Declining Bank Lending
Bank lending to the industrial sector has decelerated, with growth slowing to 6.9% in FY25. This trend may be attributed to factors such as tighter liquidity conditions, increased risk aversion among banks, and the more stringent regulatory environment. Consequently, corporates are exploring alternative financing avenues to meet their capital requirements.
Slower Corporate Debt Growth
While companies are tapping into capital markets, overall corporate debt growth has moderated. In FY25, corporate debt levels grew by just 2.9%, the slowest pace in five years. This indicates a strategic move towards internal funding and a cautious approach to leveraging, possibly in response to past experiences with high debt levels.
RBI's Role in Supporting Capital Markets
The RBI's Financial Stability Report emphasizes the importance of a deep and liquid corporate debt market as an alternative to bank finance. Such a market widens the investor base and enhances the overall resilience of the financial system. The RBI's efforts to maintain financial stability, including robust capital buffers in banks and non-banking financial companies (NBFCs), contribute to a conducive environment for capital market growth.
Outlook and Implications
The ongoing shift by Indian corporates from relying on traditional bank financing to capital market options is reshaping the corporate funding landscape. This transition is not just a short-term trend, but a part of a larger, long-term structural change in the way businesses manage their capital. Let's explore the key factors driving this shift in greater detail:
Cost Efficiency: One of the primary reasons Indian corporates are opting for capital markets over banks is the cost efficiency that these markets offer. When we look at the borrowing costs, corporates can often secure funds from the debt capital markets at a lower rate than from banks, especially with growing investor appetite for corporate bonds.
Flexibility: Capital markets offer a level of flexibility that traditional banks often struggle to match. This flexibility enables corporations to manage their funding requirements in a more customized manner.
Market Liquidity: One of the key benefits of capital markets over traditional bank lending is the liquidity they provide. The corporate bond market in India has been growing, offering corporates a significant advantage in terms of access to liquid funding.

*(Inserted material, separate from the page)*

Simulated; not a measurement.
{"formula": "Cu2InAlTe4", "space_group": "I-4", "property": "point defect", "of": {"defect": "N on Te's site"}, "method": {"name": "r²SCAN+rVV10 supercell at one k-point, searched from several starting structures in PBEsol, corrected for its size, and set against HSE06's band edges", "program": "VASP 6.6.1, with our DFT code for the band edges and the permittivity, and pydefect 0.10.1 for the correction", "known_error": "Twenty-four acceptors' levels were 0.26 eV from measured ones on average, and mostly too deep; formation energies were 0.5 eV off for Schottky and Frenkel pairs, nearly all in halides, and a like calculation of neutral oxygen vacancies was 0.8 eV off."}, "notes": ["Charges from +1 to −1 were calculated, in a supercell of 48 atoms whose images lie 11.4 Å apart. There, at one mean-value k-point, away from Γ, VASP relaxed six defect structures with PBEsol, and then, with r²SCAN+rVV10, the best at each charge that the defect held. A relaxation stops, often at its first step in the second functional, once it is predicted to gain under 4 meV more in the first or 8 meV in the second, and that gain is counted. One that runs out of steps may have up to 50 meV left. The size correction (after Kumagai and Oba) uses a static permittivity of 11.6 to 11.9 by axis.", "N₂ is taken as no richer than at 1000 K and 1 bar, and all else is at 0 K.", "Only the nearest neighbours are listed, so longer bonds may be left out.", "The remaining notes are on the crystal's structure and ground state.", "r²SCAN+rVV10 puts Cu's and Ag's filled d levels too high, so such a compound's gap is typically 0.6 to 1.1 eV too narrow, and can close.", "With spin–orbit coupling a gap in r²SCAN+rVV10 is usually too narrow, so it needn't be nearer the real one than the gap without."], "structure": {"cell": {"a": 6.106, "c": 12.182}, "sites": [["Cu", "2a", 0, 0, 0], ["Cu", "2c", 0, 0.5, 0.25], ["In", "2b", 0, 0, 0.5], ["Al", "2d", 0, 0.5, 0.75], ["Te", "8g", 0.2286, 0.2372, 0.1303]], "relaxed_in": "r²SCAN+rVV10", "starting_structure": "a calculated one, made by putting other elements into a structure from the Materials Project or the Crystallography Open Database and relaxing it with the learned potential PET-OMat"}, "values": {"host_band_gap_eV": 1.55, "stable_charges": [0, -1], "transition_levels": [{"charges": "0/-1", "above_valence_band_eV": 0.05, "below_conduction_band_eV": 1.5, "kind": "shallow acceptor"}], "formation_energy_with_fermi_level_at_valence_band_top_eV": {"0": 3.83, "-1": 3.88}, "formation_energy_with_fermi_level_in_mid_gap_eV": 3.11, "growth_for_these_energies": {"favours_the_defect": "most", "chemical_potentials_from_elements_at_0_K_eV": {"N": -1.9, "Te": 0.0}, "in_equilibrium_with": ["solid CuInTe₂ from the Materials Project", "solid AlN from the Materials Project", "solid CuTe from the Materials Project"]}}, "ground_state": {"method": "r²SCAN+rVV10", "program": "our DFT code", "energy_above_hull_meV_per_atom": 2, "magnetic_order": "none"}, "notes_on_the_results": {"notes": ["Aligned by the mean electrostatic potential, HSE06's valence-band top lies 0.43 eV below r²SCAN+rVV10's, and its conduction-band bottom 0.13 eV above r²SCAN+rVV10's, whose gap is 0.99 eV with the supercell's settings. These values leave out spin–orbit coupling, which narrows the ground state's gap by 0.18 eV. Unless it is said below, a deep level stays put while those edges move, so its depth changes by that edge's shift.", "The level (0/−1) is shallow: no deeper state of its hole was found by a search that began in PBEsol, and a hydrogen-like model with a calculated band mass of 0.51 free-electron masses binds it by roughly 0.051 eV.", "At a charge of −1, it has 1 Al at 1.84 Å, 2 Cu at 1.97 Å and 1 In at 2.17 Å, where Te had 2 Cu at 2.57 Å, 1 Al at 2.64 Å and 1 In at 2.80 Å, and lies 0.3 Å off the site, and 2 Cu atoms have moved 0.8 Å towards the defect's site.", "These energies put the crystal 2 meV per atom above its competing phases of other formulas, which is within the functional's error, so it is taken as level with them, which narrows the chemical potentials' range or fixes them."]}, "run_times": {"this_property": ["Our DFT code, r²SCAN single point, 2 runs (8 atoms): 8 s (4×4×4 k-mesh) and 15 s (200 k-points) on 4 vCPUs (AMD EPYC).", "Our DFT code, r²SCAN single point with band energies, 3 runs (8 atoms): from 12 s (4×4×4 k-mesh, bands at 23 k-points) to 22 s (4×4×4 k-mesh, bands at 62 k-points) on 4 vCPUs (AMD EPYC), summing to 46 s.", "Our DFT code, HSE06 single point with band energies (8 atoms, 75 k-points, bands at 2 k-points): 67 s on 16 vCPUs (AMD EPYC).", "Our DFT code, r²SCAN DFPT Γ-point phonons, permittivity and Born charges with their ground state (8 atoms, 5×5×5 k-mesh, 7×7×7 k-mesh for the density and further k-points of its own for the field's response): 89 s on 16 vCPUs (AMD EPYC).", "pydefect, finite-size charge corrections, 5 runs: 2 s each on 4 vCPUs, summing to 10 s.", "Its runs, timed or not, include those on the perfect crystal, and any on an element, but not those behind its hull of competing phases."]}}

Global Trends and Diversification of Funding Sources: The shift towards capital markets is not only an Indian phenomenon but part of an international trend where companies worldwide are diversifying their funding sources to reduce reliance on traditional bank loans.
Regulatory Environment and Support from the RBI: The RBI plays a critical role in ensuring the stability and attractiveness of the capital markets. As corporates move away from traditional bank funding, the regulatory environment is key to maintaining investor confidence and market health.
Before You Go
This transition aligns with global trends, where companies are diversifying their funding sources to optimize their capital structure and reduce their dependency on traditional banking channels. As the capital markets continue to evolve, corporates are likely to increasingly leverage these platforms for their financing needs.